5. A second canoco analysis was carried out in which the managed sites were treated as passive samples. This model was used to measure the distances between the heath, successional and managed sites. These distances provided measures of management success and the resilience of the treated late-successional ecosystem.

6. The successional species present before management affected the success of reversion; management of Pinus sylvestris sites was generally more successful than management of others sites, especially those invaded by Betula. The most significant effect of different management techniques resulted from litter-stripping, which reduced the nutrients available and improved and accelerated the success of reversion.


Dorset heaths have declined dramatically in area, diversity and structure over the last century (Chapman, Clarke & Webb 1989; Webb 1990).

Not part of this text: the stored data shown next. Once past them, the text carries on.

Computed values

1. process e⁻ + Ta(SH)4 → Ta(SH)3 + SH⁻ (dissociative attachment, gas phase): PBE0-D3(BJ)//ωB97X-D3(BJ) (remark: not checked against measurements; a ground state's spin is unsure) Eth (thermochemical, 0 K) 1.66 eV
2. gas-phase dissociative electron attachment e⁻ + SnF4(PMe3) → SnF3(PMe3)⁻ (as loosely held pieces) + F: ωB97M-V//ωB97X-D3(BJ) (remark: not checked against measurements) Eth (thermochemical, 0 K) 1.34 eV
3. gas-phase dissociative ionization e⁻ + Si(NEtMe)(OMe)2 → Si(NEtMe)(OMe) + OCH3⁺ (rearranged) + 2 e⁻: B2GP-PLYP-D3(BJ)//ωB97X-D3(BJ) (remark: not checked against measurements) Eth (thermochemical, 0 K) 9.96 eV
4. gas-phase dissociative ionization e⁻ + Ta(SiMe3)F4 → Ta(SiMe3)F3⁺ + F + 2 e⁻: PBE0-D3(BJ)//ωB97X-D3(BJ) (remark: not checked against measurements) Eth (thermochemical, 0 K) 12.53 eV
5. gas-phase dissociative ionization e⁻ + Ir(chd) → Ir⁺ + chd + 2 e⁻, chd: 1,3-cyclohexadiene: B2GP-PLYP-D3(BJ)//ωB97X-D3(BJ) (remark: not checked against measurements; includes a large, rough spin-orbit shift; a ground state's spin is unsure) Eth (thermochemical, 0 K) 11.39 eV
6. formation of the (CH3)2CHNHCH(CH2)CH3⁺/H⁻ ion pair (cation rearranged) in electron collisions with free HNiPr2 molecules, parent molecule: diisopropylamine: r2SCAN-D4//ωB97X-D3(BJ) (remark: not checked against measurements) Eth (thermochemical, 0 K) 7.79 eV
7. gas-phase dissociative ionization e⁻ + Mg(vinyl)Cl → MgCl⁺ + C2H3 + 2 e⁻: ωB97M-V//ωB97X-D3(BJ) (remark: not checked against measurements) Eth (thermochemical, 0 K) 10.75 eV
8. electron-induced loss of a singly charged bromine cation from gas-phase RuCl2Br leaving neutral RuCl2 and 2 free electrons: B2GP-PLYP-D3(BJ)//ωB97X-D3(BJ) (remark: not checked against measurements) Eth (thermochemical, 0 K) 13.68 eV
9. electron-induced loss of a singly charged chlorine cation from gas-phase GeClI2 leaving neutral GeI2 and 2 free electrons: ωB97M-V//ωB97X-D3(BJ) (remark: not checked against measurements) Eth (thermochemical, 0 K) 15.19 eV
10. gas-phase dissociative ionization e⁻ + TiCl2(NEt2) → TiCl(NEt2)⁺ + Cl + 2 e⁻: PBE0-D3(BJ)//ωB97X-D3(BJ) (remark: not checked against measurements) Eth (thermochemical, 0 K) 11.02 eV
11. gas-phase ion-pair formation e⁻ + TiCpBr → TiBr⁺ + Cp⁻ + e⁻: ωB97M-V//ωB97X-D3(BJ) (remark: not checked against measurements; unsure, as CCSD(T) disagrees) Eth (thermochemical, 0 K) 9.74 eV
12. ClF⁻ + F dissociation channel of electron attachment to an isolated ClF2 molecule: PBE0-D3(BJ)//ωB97X-D3(BJ) (remark: not checked against measurements) Eth (thermochemical, 0 K) -1.53 eV
13. gas-phase ion-pair formation e⁻ + GaMe2Et → GaMe2⁺ + C2H5⁻ + e⁻: r2SCAN-D4//ωB97X-D3(BJ) (remark: not checked against measurements) Eth (thermochemical, 0 K) 9.18 eV
14. the gas-phase ion-pair formation e⁻ + IrMeCl → IrCl⁻ + CH3⁺ + e⁻: r2SCAN-D4//ωB97X-D3(BJ) (remark: not checked against measurements; a ground state's spin is unsure) Eth (thermochemical, 0 K) 10.83 eV
15. gas-phase electron-impact dissociative ionization e + GeCl2(NH2) → GeCl(NH2)⁺ + Cl + 2e: r2SCAN-D4//ωB97X-D3(BJ) (remark: not checked against measurements) Eth (thermochemical, 0 K) 11.53 eV
16. HfF⁻ + Cl dissociation channel of electron attachment to an isolated HfFCl molecule: PBE0-D3(BJ)//ωB97X-D3(BJ) (remark: not checked against measurements) Eth (thermochemical, 0 K) 4.83 eV
17. SiF2⁻ + H dissociation channel of electron attachment to an isolated SiHF2 molecule: ωB97M-V//ωB97X-D3(BJ) (remark: not checked against measurements) Eth (thermochemical, 0 K) 1.36 eV
18. dipolar dissociation (DD) channel e⁻ + TeOBr → O⁻ + [TeBr]⁺ + e⁻ (gas phase): CCSD(T)//ωB97X-D3(BJ) (remark: not checked against measurements) Eth (thermochemical, 0 K) 10.83 eV
19. AlCl3⁻ formation through loss of neutral NH3 in DEA to gaseous AlCl3(NH3): B2GP-PLYP-D3(BJ)//ωB97X-D3(BJ) (remark: not checked against measurements) Eth (thermochemical, 0 K) 0.26 eV
20. electron-induced loss of a singly charged bromine cation from gas-phase InBr3 leaving neutral InBr2 and 2 free electrons: r2SCAN-D4//ωB97X-D3(BJ) (remark: not checked against measurements) Eth (thermochemical, 0 K) 14.93 eV
21. GaFI⁻ + I dissociation channel of electron attachment to an isolated GaFI2 molecule: PBE0-D3(BJ)//ωB97X-D3(BJ) (remark: not checked against measurements) Eth (thermochemical, 0 K) -0.16 eV
22. gas-phase dissociative ionization e⁻ + Zr(MeCp)(OMe) → Zr(MeCp) + OCH3⁺ (rearranged) + 2 e⁻: r2SCAN-D4//ωB97X-D3(BJ) (remark: not checked against measurements; a ground state's spin is unsure) Eth (thermochemical, 0 K) 12.41 eV
23. gas-phase dissociative ionization e⁻ + InMe2F → InMeF + CH3⁺ + 2 e⁻: CCSD(T)//ωB97X-D3(BJ) (remark: not checked against measurements) Eth (thermochemical, 0 K) 12.48 eV
24. dissociation of an isolated HfCl2Br molecule into HfCl2 and Br⁻ upon capture of a free electron: r2SCAN-D4//ωB97X-D3(BJ) (remark: not checked against measurements) Eth (thermochemical, 0 K) 1.42 eV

One cause of these losses has been an increase in scrub invasion and succession to woodland (Webb 1990) because of a decline in management practices that inhibit the succession of heath to woodland.

As succession occurs on heathland, the species composition of the site changes (Miles 1981; Mitchell et al. 1997). However, management to reverse succession and restore heathland is usually targeted at a few species, i.e. the major invasive species, which on the Dorset heaths are Betula spp., Pinus sylvestris (L.), Pteridium aquilinum (L. Kuhn) and Rhododendron ponticum (L.). The ability of the invaders to recover or persist after management, i.e. the resilience of the successional stage, will influence the success of conservation management to restore heathland.

Heathlands are generally found on nutrient-poor and infertile soils (Gimingham 1992). As succession occurs soil chemical properties change (Miles 1981, 1985; Mitchell et al. 1997). The greatest changes occur when Betula spp. invade, resulting in increased pH, exchangeable calcium and extractable phosphorus (Miles 1981; Mitchell et al. 1997). Increased concentrations of other soil nutrients are associated with different successional trajectories; extractable ammonium–nitrogen, nitrate/nitrite–nitrogen and exchangeable potassium increased with Pteridium aquilinum and Ulex europaeus (L.) successions, sodium increased with Rhododendron ponticum succession, and organic matter increased with Pinus sylvestris succession on Dorset heaths (Mitchell et al. 1997).

If restoration is to be successful then management to restore heathland must reverse the changes in both vegetation and soil nutrients. There are four hypothetical models that may describe the response of a site to management: (i) good restoration with the managed site indistinguishable from the target; (ii) poor restoration with the managed site remaining close to the ‘start’ site; (iii) partial restoration; and (iv) movement to a different endpoint. This paper describes the study of the efficacy of restoring heathland communities on land where succession had occurred and the ‘starting’ communities were dominated by one of the following species: Betula spp., Pinus sylvestris, Pteridium aquilinum or Rhododendron ponticum. The aims were to answer the following questions.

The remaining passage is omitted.